» **Brief**:
In your answer, copy every entry that follows exactly.

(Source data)
..........
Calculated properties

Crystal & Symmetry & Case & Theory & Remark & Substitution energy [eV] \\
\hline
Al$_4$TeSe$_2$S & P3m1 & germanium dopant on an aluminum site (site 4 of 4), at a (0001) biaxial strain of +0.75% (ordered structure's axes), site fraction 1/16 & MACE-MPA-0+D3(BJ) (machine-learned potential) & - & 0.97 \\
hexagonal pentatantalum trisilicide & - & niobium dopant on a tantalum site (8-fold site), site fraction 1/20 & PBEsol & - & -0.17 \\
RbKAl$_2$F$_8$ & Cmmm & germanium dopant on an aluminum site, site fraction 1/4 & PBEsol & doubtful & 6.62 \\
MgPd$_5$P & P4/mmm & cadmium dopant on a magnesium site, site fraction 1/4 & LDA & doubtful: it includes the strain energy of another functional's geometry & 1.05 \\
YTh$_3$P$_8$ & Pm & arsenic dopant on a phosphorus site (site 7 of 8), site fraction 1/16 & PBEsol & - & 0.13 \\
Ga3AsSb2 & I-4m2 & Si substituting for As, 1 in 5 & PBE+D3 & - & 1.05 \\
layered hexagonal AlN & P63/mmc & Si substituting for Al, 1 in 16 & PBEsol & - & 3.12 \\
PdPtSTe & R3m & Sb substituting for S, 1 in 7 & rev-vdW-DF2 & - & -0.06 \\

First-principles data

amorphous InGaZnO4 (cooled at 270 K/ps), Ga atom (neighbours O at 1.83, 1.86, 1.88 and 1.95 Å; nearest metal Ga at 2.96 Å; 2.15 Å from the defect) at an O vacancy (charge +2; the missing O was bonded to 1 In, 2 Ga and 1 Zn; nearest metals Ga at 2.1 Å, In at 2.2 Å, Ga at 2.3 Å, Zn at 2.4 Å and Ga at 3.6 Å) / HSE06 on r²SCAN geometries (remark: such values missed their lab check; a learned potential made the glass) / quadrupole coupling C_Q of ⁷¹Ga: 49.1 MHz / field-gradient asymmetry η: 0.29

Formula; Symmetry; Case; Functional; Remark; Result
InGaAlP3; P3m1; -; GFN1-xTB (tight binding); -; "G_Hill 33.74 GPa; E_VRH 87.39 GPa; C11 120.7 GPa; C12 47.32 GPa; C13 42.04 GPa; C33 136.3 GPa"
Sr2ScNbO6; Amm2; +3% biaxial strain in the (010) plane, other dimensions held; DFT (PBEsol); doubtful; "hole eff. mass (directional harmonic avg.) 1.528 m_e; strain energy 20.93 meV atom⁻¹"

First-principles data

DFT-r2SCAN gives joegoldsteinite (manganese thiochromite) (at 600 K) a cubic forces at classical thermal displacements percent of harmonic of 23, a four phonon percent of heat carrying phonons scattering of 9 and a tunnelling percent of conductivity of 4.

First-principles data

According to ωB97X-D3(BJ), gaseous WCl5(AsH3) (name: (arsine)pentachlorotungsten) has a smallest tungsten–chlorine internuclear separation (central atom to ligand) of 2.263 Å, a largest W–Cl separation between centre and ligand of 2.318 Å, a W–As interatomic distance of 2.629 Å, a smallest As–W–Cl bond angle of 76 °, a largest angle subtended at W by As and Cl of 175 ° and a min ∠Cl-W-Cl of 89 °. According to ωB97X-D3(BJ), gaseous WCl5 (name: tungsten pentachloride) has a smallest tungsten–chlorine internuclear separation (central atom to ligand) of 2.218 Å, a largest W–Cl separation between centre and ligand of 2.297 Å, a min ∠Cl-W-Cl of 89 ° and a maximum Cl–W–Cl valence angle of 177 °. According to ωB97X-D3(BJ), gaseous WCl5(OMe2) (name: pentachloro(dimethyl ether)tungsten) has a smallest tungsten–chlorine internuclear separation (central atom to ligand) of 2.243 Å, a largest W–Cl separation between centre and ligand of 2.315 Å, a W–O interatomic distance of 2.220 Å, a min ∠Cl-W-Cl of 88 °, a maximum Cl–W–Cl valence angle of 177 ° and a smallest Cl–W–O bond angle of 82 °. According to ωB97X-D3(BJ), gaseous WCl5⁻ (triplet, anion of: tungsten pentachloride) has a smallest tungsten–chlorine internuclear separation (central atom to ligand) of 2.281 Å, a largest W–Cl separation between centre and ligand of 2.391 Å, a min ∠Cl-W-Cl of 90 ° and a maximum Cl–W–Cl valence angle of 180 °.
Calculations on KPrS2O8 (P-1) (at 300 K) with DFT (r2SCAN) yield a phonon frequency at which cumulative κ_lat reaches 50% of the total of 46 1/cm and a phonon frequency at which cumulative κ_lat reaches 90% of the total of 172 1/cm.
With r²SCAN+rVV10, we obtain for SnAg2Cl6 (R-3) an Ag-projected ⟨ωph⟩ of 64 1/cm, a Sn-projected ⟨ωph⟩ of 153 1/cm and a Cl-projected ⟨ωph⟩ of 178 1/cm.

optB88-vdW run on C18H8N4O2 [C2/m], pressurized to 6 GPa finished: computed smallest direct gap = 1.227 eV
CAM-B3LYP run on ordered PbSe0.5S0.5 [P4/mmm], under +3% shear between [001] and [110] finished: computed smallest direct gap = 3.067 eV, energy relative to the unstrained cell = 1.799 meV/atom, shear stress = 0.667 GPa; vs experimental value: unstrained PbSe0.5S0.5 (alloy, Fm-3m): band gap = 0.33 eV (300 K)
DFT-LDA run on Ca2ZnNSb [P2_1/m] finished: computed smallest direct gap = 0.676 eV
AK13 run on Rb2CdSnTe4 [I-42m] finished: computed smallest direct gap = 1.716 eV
..........
» **Task result**:
Calculated properties

Crystal & Symmetry & Case & Theory & Remark & Substitution energy [eV] \\
\hline
Al$_4$TeSe$_2$S & P3m1 & germanium dopant on an aluminum site (site 4 of 4), at a (0001) biaxial strain of +0.75% (ordered structure's axes), site fraction 1/16 & MACE-MPA-0+D3(BJ) (machine-learned potential) & - & 0.97 \\
hexagonal pentatantalum trisilicide & - & niobium dopant on a tantalum site (8-fold site), site fraction 1/20 & PBEsol & - & -0.17 \\
RbKAl$_2$F$_8$ & Cmmm & germanium dopant on an aluminum site, site fraction 1/4 & PBEsol & doubtful & 6.62 \\
MgPd$_5$P & P4/mmm & cadmium dopant on a magnesium site, site fraction 1/4 & LDA & doubtful: it includes the strain energy of another functional's geometry & 1.05 \\
YTh$_3$P$_8$ & Pm & arsenic dopant on a phosphorus site (site 7 of 8), site fraction 1/16 & PBEsol & - & 0.13 \\
Ga3AsSb2 & I-4m2 & Si substituting for As, 1 in 5 & PBE+D3 & - & 1.05 \\
layered hexagonal AlN & P63/mmc & Si substituting for Al, 1 in 16 & PBEsol & - & 3.12 \\
PdPtSTe & R3m & Sb substituting for S, 1 in 7 & rev-vdW-DF2 & - & -0.06 \\

First-principles data

amorphous InGaZnO4 (cooled at 270 K/ps), Ga atom (neighbours O at 1.83, 1.86, 1.88 and 1.95 Å; nearest metal Ga at 2.96 Å; 2.15 Å from the defect) at an O vacancy (charge +2; the missing O was bonded to 1 In, 2 Ga and 1 Zn; nearest metals Ga at 2.1 Å, In at 2.2 Å, Ga at 2.3 Å, Zn at 2.4 Å and Ga at 3.6 Å) / HSE06 on r²SCAN geometries (remark: such values missed their lab check; a learned potential made the glass) / quadrupole coupling C_Q of ⁷¹Ga: 49.1 MHz / field-gradient asymmetry η: 0.29

Formula; Symmetry; Case; Functional; Remark; Result
InGaAlP3; P3m1; -; GFN1-xTB (tight binding); -; "G_Hill 33.74 GPa; E_VRH 87.39 GPa; C11 120.7 GPa; C12 47.32 GPa; C13 42.04 GPa; C33 136.3 GPa"
Sr2ScNbO6; Amm2; +3% biaxial strain in the (010) plane, other dimensions held; DFT (PBEsol); doubtful; "hole eff. mass (directional harmonic avg.) 1.528 m_e; strain energy 20.93 meV atom⁻¹"

First-principles data

DFT-r2SCAN gives joegoldsteinite (manganese thiochromite) (at 600 K) a cubic forces at classical thermal displacements percent of harmonic of 23, a four phonon percent of heat carrying phonons scattering of 9 and a tunnelling percent of conductivity of 4.

First-principles data

According to ωB97X-D3(BJ), gaseous WCl5(AsH3) (name: (arsine)pentachlorotungsten) has a smallest tungsten–chlorine internuclear separation (central atom to ligand) of 2.263 Å, a largest W–Cl separation between centre and ligand of 2.318 Å, a W–As interatomic distance of 2.629 Å, a smallest As–W–Cl bond angle of 76 °, a largest angle subtended at W by As and Cl of 175 ° and a min ∠Cl-W-Cl of 89 °. According to ωB97X-D3(BJ), gaseous WCl5 (name: tungsten pentachloride) has a smallest tungsten–chlorine internuclear separation (central atom to ligand) of 2.218 Å, a largest W–Cl separation between centre and ligand of 2.297 Å, a min ∠Cl-W-Cl of 89 ° and a maximum Cl–W–Cl valence angle of 177 °. According to ωB97X-D3(BJ), gaseous WCl5(OMe2) (name: pentachloro(dimethyl ether)tungsten) has a smallest tungsten–chlorine internuclear separation (central atom to ligand) of 2.243 Å, a largest W–Cl separation between centre and ligand of 2.315 Å, a W–O interatomic distance of 2.220 Å, a min ∠Cl-W-Cl of 88 °, a maximum Cl–W–Cl valence angle of 177 ° and a smallest Cl–W–O bond angle of 82 °. According to ωB97X-D3(BJ), gaseous WCl5⁻ (triplet, anion of: tungsten pentachloride) has a smallest tungsten–chlorine internuclear separation (central atom to ligand) of 2.281 Å, a largest W–Cl separation between centre and ligand of 2.391 Å, a min ∠Cl-W-Cl of 90 ° and a maximum Cl–W–Cl valence angle of 180 °.
Calculations on KPrS2O8 (P-1) (at 300 K) with DFT (r2SCAN) yield a phonon frequency at which cumulative κ_lat reaches 50% of the total of 46 1/cm and a phonon frequency at which cumulative κ_lat reaches 90% of the total of 172 1/cm.
With r²SCAN+rVV10, we obtain for SnAg2Cl6 (R-3) an Ag-projected ⟨ωph⟩ of 64 1/cm, a Sn-projected ⟨ωph⟩ of 153 1/cm and a Cl-projected ⟨ωph⟩ of 178 1/cm.

optB88-vdW run on C18H8N4O2 [C2/m], pressurized to 6 GPa finished: computed smallest direct gap = 1.227 eV
CAM-B3LYP run on ordered PbSe0.5S0.5 [P4/mmm], under +3% shear between [001] and [110] finished: computed smallest direct gap = 3.067 eV, energy relative to the unstrained cell = 1.799 meV/atom, shear stress = 0.667 GPa; vs experimental value: unstrained PbSe0.5S0.5 (alloy, Fm-3m): band gap = 0.33 eV (300 K)
DFT-LDA run on Ca2ZnNSb [P2_1/m] finished: computed smallest direct gap = 0.676 eV
AK13 run on Rb2CdSnTe4 [I-42m] finished: computed smallest direct gap = 1.716 eV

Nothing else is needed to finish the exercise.